The reason the thread took this turn was my example of an elementary school state test. There was no work to show, it asked to list three fractions in order, smallest to largest. Then they wanted the process to be explained. I did it one way and the test example did it another. Both were sound methods but when I asked if my answer would be marked wrong because I did it differently the answer was,"I would hope not." If the answer isn't yes or no then the test is flawed.
Did all of the fractions have a common denominator? I am guessing not. So, to ensure that the students did not just guess at the correct order, they asked for the method. Since I again guess that the method answer was not just a multiple answer, but the student had to write their work, a machine could not grade the answer.
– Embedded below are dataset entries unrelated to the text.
Bi2 I1 O4 Yb1 [P4/mmm]; HISS; N(E) within ~0.4 eV of E_F 0.432 states/eV per atom
Cd1 Cl1 F2 Tl1 [P4mm], neutral H in an interstitial position, 30-atom cell, chemical potentials of the pure elements; PET-OMat-S (machine-learned potential) (remark: doubtful: it includes the strain energy of another functional's geometry); formation energy E_f 1.03 eV
Ca2 Ga3 Si1 Zn4 [P-4m2], In substituting for Zn (site 3 of 3), site fraction 1/12; LDA (remark: doubtful: it includes the strain energy of another functional's geometry); substitution energy 0.40 eV
Al2 As1 In1 P2 [P6_3mc], S substituting for As, site fraction 1/8; HSE (remark: doubtful: it includes the strain energy of another functional's geometry); substitution energy 0.29 eV
(100)-oriented In1 Ni2 Sc2 surface [P4/mbm], 10.6-Å-thick slab; r²SCAN; surface energy per unit area 1.54 J m⁻²
Cu1 Pd6 Zn2 [Fmmm]; HSE; calculated E_g 0.00 eV
Ga2 Mg3 Rh1 [Immm]; GGA-PBEsol; elastic Debye temperature θ_D 290.7 K
Fe2 Na2 O1 Se2 [I4/mmm]; GGA-PBEsol; ΔE_f -0.75 eV atom⁻¹
HfPtAl [P31m], neutral Pt-on-Al antisite, 27-atom cell, from the pure elements; SCAN+rVV10 (remark: doubtful: it includes the strain energy of another functional's geometry); formation energy E_f -0.21 eV
Nb1 P1 Rh1 [Pnma], neutral O in an interstitial position, supercell of 24 atoms; GGA-PBEsol; N(E) within ~0.4 eV of E_F 0.554 states/eV per atom
Cd1 Ga1 Pd6 [P-6m2]; HSE; N(E) within ~0.4 eV of E_F 0.582 states/eV per atom; max. Γ phonon freq. (computed cell) 212.2 cm⁻¹
PtRhNiAl3 [I4/mmm]; HSE; elastic Debye temperature θ_D 427.9 K
phi-AgIn2 [I4/mcm], W substituting for In, site fraction 1/16; GGA-PBEsol; N(E) within ~0.4 eV of E_F 0.472 states/eV per atom
Pt1 S6 Sn2 [C2/m], freestanding sheet, 2-layer; HSE06+D3; calculated lowest direct band-gap energy E_dir 2.705 eV
Cd3 Mg3 Se4 Te2 [P3m1], neutral antisite Mg on the Se sublattice (site 2 of 4), supercell of 48 atoms; GGA-PBEsol (remark: doubtful); total spin moment m_s of the cell 0.222 μB; highest spin moment of any atom 0.017 μB
Ag1 Ga1 Hg2 Se4 [I-42m]; PET-OMat-S (machine-learned potential); modulus of rigidity (Hill average) 15.62 GPa; Hill-averaged Young's modulus 42.00 GPa; C11 57.98 GPa; C12 39.35 GPa; C13 38.72 GPa; C33 54.62 GPa
Ga2 Pt1 Rh1 Ti2 [P-6m2]; N12; ΔE_f -0.85 eV atom⁻¹
Nb7Rh [R-3m], neutral Nb vacancy (site 3 of 3), 32-atom cell; HSE; N(E) within ~0.4 eV of E_F 0.731 states/eV per atom
Cu2 Mg1 Zn4 [I4/mmm], In substituting for Mg, site fraction 1/4; HSE (remark: doubtful: it includes the strain energy of another functional's geometry); substitution energy 0.69 eV
(001)-oriented Ca1 Rh1 Sn2 surface [Cmcm], 11.2-Å-thick slab; HSE; N(E) within ~0.2 eV of E_F 0.371 states/eV per atom
monoclinic Ga2S3 [Cc]; B3PW91; calculated largest eigenvalue gap in the neighborhood of the Fermi level 3.220 eV; calculated E_gap (HOMO-LUMO) 3.220 eV; vs lab value: band gap 3.4 eV
Mg1 O6 Zn5 [P2], neutral missing O atom (next to 4 Zn), supercell of 24 atoms; r²SCAN; average outward relaxation of the first-neighbor shell around the defect -0.181 Å; maximum host-atom displacement Δr_max 0.203 Å
Al1 Ba2 Nb1 O6 [Fm-3m], Mo substituting for Nb, site fraction 1/4; r²SCAN; lattice parameter a 7.965 Å; avg. dopant–NN distance (6 neighbors) 1.996 Å; volume change per atom -0.404 %
Hf3 N7 Ti4 [I4mm]; r²SCAN; lattice parameter a 3.100 Å; lattice parameter c 30.67 Å
Ba1 O3 Ti1 [C222_1], Gd substituting for Ba (site 1 of 2), site fraction 1/6; SevenNet-0+D3(BJ) (machine-learned potential); substitution energy -0.25 eV
Cd1 Ga2 O4 [P-42m]; r²SCAN; lattice parameter a 4.336 Å; lattice parameter c 5.230 Å
(110)-oriented Ag8 Y1 surface [I4/mmm], 18.6-Å-thick slab; GGA-PBEsol; calculated E_g 0.00 eV
Al3 Nb2 Zn1 [P6_3/mmc], Li substituting for Zn, site fraction 1/6; MS1 (remark: doubtful: it includes the strain energy of another functional's geometry); substitution energy 0.15 eV
(101)-oriented Hf1 Pd4 Zn5 surface [P4/mmm], 12.1-Å-thick slab; HSE; N(E) within ~0.2 eV of E_F 0.313 states/eV per atom
(010)-oriented Ba3 I2 Si1 surface [Fddd], 3.5-Å-thick slab; HISS; calculated lowest direct band-gap energy E_dir 0.986 eV
Fe2 Si3 [P-3m1]; r²SCAN; N(E) within ~0.4 eV of E_F 0.595 states/eV per atom
Ag1 Cu1 Pt2 Sc4 [R-3m], neutral antisite Ag on the Cu sublattice, 32-atom cell, chemical potentials of the pure elements; r²SCAN+SOC (remark: doubtful: it includes the strain energy of another functional's geometry); formation energy E_f 0.10 eV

The teacher probably couldn't answer you directly since she wouldn't be grading the test, but if it were solid math then it would likely have been graded correct (say, not caring if the student found the lowest common denominator but realizing that the denominator was required to match and that whatever you multiplied the denominator by that you also multiplied the numerator).
Let me ask a question. You are taking a math test, and they do exist on job apps, they ask you to figure the total for 6 tickets at $17.50 per ticket without a calculator. Many would just multiply it out, I prefer to make it an easy number to work with. I add 17.5 to itself to get 35 and triple it, $105.00. That is done in seconds in my head but I think it be wrong a state test.
Again, doing math in a different way doesn't make it wrong. You in some way made it a more complex formula, even if it makes it easier to do in your head. Instead of 6*17.50 you did 3(17.50 + 17.50) which was (6/2)(2*17.50). Of course all yeild the same answer, this is the beauty of math. However, without showing your work, it would be difficult for someone to help you, should you have made an error along the way. It is simple math for you because you understand the algebraic concepts.
Like I stated, maybe a poor analogy by using music which is another mathmatecal language, showing work is essential practice to
build a
foundation on. If you had not had a grasp of manipulating numbers in multiple ways, you would not have discovered that you could find a shorter method for solving a problem. It is difficult to understand the need for showing work when it you have an aptitude for numbers (I did). I ended up losing quite a
bit of credit for not showing my work (it was easier to do in my head). Even though I did my own work, the teacher was quick to
point out that half of the answers were generally in the back of the
book and how were they to know if I did the work or copied the answers?
Math is logical. Since very few schools teach logic anymore (which may be why we have so few good public speakers), it is one of the few outlets that our brain has the opportunity to use that skillset. Why would you want to deprive students of that? We should embrace it.